Subtracting b² from both sides,

a² - b² = ab - b² . (3)

Factorizing both sides,

(a + b)(a - b) = b(a - b). (4)

Dividing both sides by (a - b),

a + b = b. (5)

If now we take a = b = 1, we conclude that 2 = 1.

Or we can subtract b from both sides and conclude that a, which can be taken as any number, must be equal to zero.

Or we can substitute b for a and conclude that any number is double itself.

Our result can thus be interpreted in a number of ways, all equally ridiculous.

Paradox no: 3


Proving that 3 + 2 = 0

Assume A + B = C, and assume A = 3 and B = 2.

Multiply both sides of the equation A + B = C by (A + B).

We obtain A² + 2AB + B² = C(A + B)

Rearranging the terms we have

A² + AB - AC = - AB - B² + BC

Factoring out (A + B - C), we have

A(A + B - C) = - B(A + B - C)

Dividing both sides by (A + B - C), that is, dividing by zero,

we get A = - B, or A + B = 0, which is evidently absurd.

Paradox no: 4


Proving that n = n + 1

(a) (n + 1)² = n² + 2n + 1

(b) (n + 1)² - (2n + 1) = n²

(c) Subtracting n(2n + 1) from both sides and factoring, we have

(d) (n + 1)² - (n + 1)(2n + 1) = n² - n(2n +1)
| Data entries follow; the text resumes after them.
Calculated properties

Formula  System  Method  Remark  Result
the reaction OSiO* → SiO* + O* on Si-terminated Mo3Si(110)  -  harmonic transition-state theory on rev-vdW-DF2  this method missed its lab check on barriers  log10 of the rate constant of the forward reaction in s⁻¹ at 200 °C 3.0; log10 of the rate constant of the forward reaction in s⁻¹ at 300 °C 4.7; log10 of the rate constant of the forward reaction in s⁻¹ at 400 °C 5.9; common logarithm of the rate constant of the back reaction in s⁻¹ per site, at 300 °C and unit coverages 8.5
the reaction Ta(NH2)I3* → Ta(NH2)I2* + I* on N-terminated ε-TaN(10-11)  -  harmonic transition-state theory on optB88-vdW//rev-vdW-DF2  the same calculation in rev-vdW-DF2 missed its lab check on barriers; further bonds break past the saddle  log10 of the rate constant of the forward reaction in s⁻¹ at 200 °C 11.9; log10 of the rate constant of the forward reaction in s⁻¹ at 300 °C 12.0; log10 of the rate constant of the forward reaction in s⁻¹ at 400 °C 12.0; common logarithm of the rate constant of the back reaction in s⁻¹ per site, at 300 °C and unit coverages 7.0
breakdown of CH₃N(CH)CH already adsorbed on Al/Rh-terminated RhAl(110) into CH₃NCH* and CH*  -  harmonic transition-state theory on r2SCAN+rVV10//rev-vdW-DF2  the same calculation in rev-vdW-DF2 missed its lab check on barriers  log10 of the rate constant of the forward reaction in s⁻¹ at 200 °C 3.8; log10 of the rate constant of the forward reaction in s⁻¹ at 300 °C 5.6; log10 of the rate constant of the forward reaction in s⁻¹ at 400 °C 6.8; common logarithm of the rate constant of the back reaction in s⁻¹ per site, at 300 °C and unit coverages 1.7
reaction Al(iPr-amd)I* → AlI* + iPr-amd* on Al-terminated θ-CuAl2(001)  iPr-amd: N,N'-diisopropylacetamidinate  harmonic transition-state theory on optB88-vdW//rev-vdW-DF2  the same calculation in rev-vdW-DF2 missed its lab check on barriers  log10 of the rate constant of the forward reaction in s⁻¹ at 200 °C 7.1; log10 of the rate constant of the forward reaction in s⁻¹ at 300 °C 8.3; log10 of the rate constant of the forward reaction in s⁻¹ at 400 °C 9.1; common logarithm of the rate constant of the back reaction in s⁻¹ per site, at 300 °C and unit coverages 8.6
the reaction SiO* → O* + Si* on Mo(110)  -  harmonic transition-state theory on optB88-vdW//rev-vdW-DF2  the same calculation in rev-vdW-DF2 missed its lab check on barriers  log10 of the rate constant of the forward reaction in s⁻¹ at 200 °C 11.9; log10 of the rate constant of the forward reaction in s⁻¹ at 300 °C 12.1; log10 of the rate constant of the forward reaction in s⁻¹ at 400 °C 12.2; common logarithm of the rate constant of the back reaction in s⁻¹ per site, at 300 °C and unit coverages 4.1; log10 of the reaction probability per gas-surface collision at 300 °C 0.0
reaction TiCp(NH)* + H* → Ti(NH)* + CpH* on N/Ti-terminated TiN(100)  -  harmonic transition-state theory on RPBE//rev-vdW-DF2  only an estimate, as no saddle converged  log₁₀(k_1/s⁻¹), forward step, per site with θ = 1 for each adsorbed reactant, T = 200 °C -12.9; log₁₀(k_1/s⁻¹), forward step, per site with θ = 1 for each adsorbed reactant, T = 300 °C -8.1; log₁₀(k_1/s⁻¹), forward step, per site with θ = 1 for each adsorbed reactant, T = 400 °C -4.8; common logarithm of the rate constant of the back reaction in s⁻¹ per site, at 300 °C and unit coverages 12.5
SiH₃Br(a) → SiH₃(a) + Br(a) on the Si-terminated (112) face of the tetragonal polymorph of WSi₂  -  harmonic transition-state theory on rev-vdW-DF2  this method missed its lab check on barriers  log10 of the rate constant of the forward reaction in s⁻¹ at 200 °C 9.9; log10 of the rate constant of the forward reaction in s⁻¹ at 300 °C 10.2; log10 of the rate constant of the forward reaction in s⁻¹ at 400 °C 10.5; common logarithm of the rate constant of the back reaction in s⁻¹ per site, at 300 °C and unit coverages -1.3; log10 of the reaction probability per gas-surface collision at 300 °C -1.9
CH₃CHOH* → CH₂CHOH* + H* on W(110)  -  harmonic transition-state theory on optB88-vdW//rev-vdW-DF2  the same calculation in rev-vdW-DF2 missed its lab check on barriers  log10 of the rate constant of the forward reaction in s⁻¹ at 200 °C 9.0; log10 of the rate constant of the forward reaction in s⁻¹ at 300 °C 9.7; log10 of the rate constant of the forward reaction in s⁻¹ at 400 °C 10.1; common logarithm of the rate constant of the back reaction in s⁻¹ per site, at 300 °C and unit coverages 4.3
decomposition of an adsorbed C6 chain to adsorbed CCCC and adsorbed C2 on CoAl(110) with mixed Al/Co termination  chain-C6: a chain of bare carbon atoms  harmonic transition-state theory on optB88-vdW//rev-vdW-DF2  the same calculation in rev-vdW-DF2 missed its lab check on barriers; the barrier may be too low, as DFT didn't follow the whole path  log10 of the rate constant of the forward reaction in s⁻¹ at 200 °C -4.1; log10 of the rate constant of the forward reaction in s⁻¹ at 300 °C -1.4; log10 of the rate constant of the forward reaction in s⁻¹ at 400 °C 0.5
the reaction Rh(cod)(Cp)* → Rh(Cp)* + cod* on Rh(111)  cod: 1,5-cyclooctadiene  harmonic transition-state theory on r2SCAN+rVV10//rev-vdW-DF2  the same calculation in rev-vdW-DF2 missed its lab check on barriers; DFT didn't follow the whole path; the slab's lower magnetic state isn't used  log10 of the rate constant of the forward reaction in s⁻¹ at 200 °C -4.1; log10 of the rate constant of the forward reaction in s⁻¹ at 300 °C -1.0; log10 of the rate constant of the forward reaction in s⁻¹ at 400 °C 1.2; common logarithm of the rate constant of the back reaction in s⁻¹ per site, at 300 °C and unit coverages -14.3; log10 of the reaction probability per gas-surface collision at 300 °C -2.0
Ti–ring bond cleavage on Al-terminated Al₃Ti(110) (Ti(cyclo[CCHCHCHCH])* → Ti* + cyclo[CCHCHCHCH]*)  -  harmonic transition-state theory on RPBE//rev-vdW-DF2  -  log10 of the rate constant of the forward reaction in s⁻¹ at 200 °C -7.1; log10 of the rate constant of the forward reaction in s⁻¹ at 300 °C -3.5; log10 of the rate constant of the forward reaction in s⁻¹ at 400 °C -1.0; common logarithm of the rate constant of the back reaction in s⁻¹ per site, at 300 °C and unit coverages 12.0
the reaction Ni(C2H4)Cl* → NiCl* + C2H4* on Al/Ni-terminated NiAl(110)  -  harmonic transition-state theory on rev-vdW-DF2  this method missed its lab check on barriers; only an estimate, as no saddle converged  log10 of the rate constant of the forward reaction in s⁻¹ at 200 °C 4.2; log10 of the rate constant of the forward reaction in s⁻¹ at 300 °C 6.0; log10 of the rate constant of the forward reaction in s⁻¹ at 400 °C 7.2; common logarithm of the rate constant of the back reaction in s⁻¹ per site, at 300 °C and unit coverages 12.0
dissociation of adsorbed SiClF₂ into adsorbed SiF₂ and Cl on the Co/Si-terminated CoSi₂(110) surface  -  harmonic transition-state theory on RPBE//rev-vdW-DF2  the saddle has no imaginary mode on a rigid slab  log10 of the rate constant of the forward reaction in s⁻¹ at 200 °C 10.3; log10 of the rate constant of the forward reaction in s⁻¹ at 300 °C 10.7; log10 of the rate constant of the forward reaction in s⁻¹ at 400 °C 11.0; common logarithm of the rate constant of the back reaction in s⁻¹ per site, at 300 °C and unit coverages 11.9
reaction MoH2Cp2* + H* → MoH2(Cp)* + CpH* on Mo/N-terminated β-Mo2N(001)  -  harmonic transition-state theory on optB88-vdW//rev-vdW-DF2  the same calculation in rev-vdW-DF2 missed its lab check on barriers; the saddle is only one stage's, and another may be higher; DFT didn't follow the whole path  log₁₀(k_1/s⁻¹), forward step, per site with θ = 1 for each adsorbed reactant, T = 200 °C -2.8; log₁₀(k_1/s⁻¹), forward step, per site with θ = 1 for each adsorbed reactant, T = 300 °C 0.0; log₁₀(k_1/s⁻¹), forward step, per site with θ = 1 for each adsorbed reactant, T = 400 °C 2.0; common logarithm of the rate constant of the back reaction in s⁻¹ per site, at 300 °C and unit coverages -3.1
the reaction cyclo[C(O)CH2CHCHCHCHCHCH]* → cyclo[C(O)CHCHCHCHCHCHCH]* + H* on Cu(111)  -  harmonic transition-state theory on r2SCAN+rVV10//rev-vdW-DF2  the same calculation in rev-vdW-DF2 missed its lab check on barriers  log10 of the rate constant of the forward reaction in s⁻¹ at 200 °C 2.7; log10 of the rate constant of the forward reaction in s⁻¹ at 300 °C 4.6; log10 of the rate constant of the forward reaction in s⁻¹ at 400 °C 6.0; common logarithm of the rate constant of the back reaction in s⁻¹ per site, at 300 °C and unit coverages 3.7; log10 of the reaction probability per gas-surface collision at 300 °C 0.0
CCHCH₂CHCCH₂CH₂CHO + O → CCHCH₂CHCCH₂CH₂CO + OH reaction with all species adsorbed on Ir(111)  -  harmonic transition-state theory on rev-vdW-DF2  this method missed its lab check on barriers  log₁₀(k_1/s⁻¹), forward step, per site with θ = 1 for each adsorbed reactant, T = 200 °C 7.4; log₁₀(k_1/s⁻¹), forward step, per site with θ = 1 for each adsorbed reactant, T = 300 °C 8.4; log₁₀(k_1/s⁻¹), forward step, per site with θ = 1 for each adsorbed reactant, T = 400 °C 9.2; common logarithm of the rate constant of the back reaction in s⁻¹ per site, at 300 °C and unit coverages 3.0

(e) Adding ¼(2n + 1)² to both sides of (d) yields

(n + 1)² - (n + 1)(2n + 1) + ¼(2n + 1)² = n² - n(2n + 1) + ¼(2n + 1)²

This may be written:

(f) [(n + 1) - ½(2n + 1)]² = [(n - ½(2n + 1)]²

Taking square roots of both sides,

(g) n + 1 - ½(2n + 1) = n - ½(2n + 1)

and, therefore,

(h) n = n + 1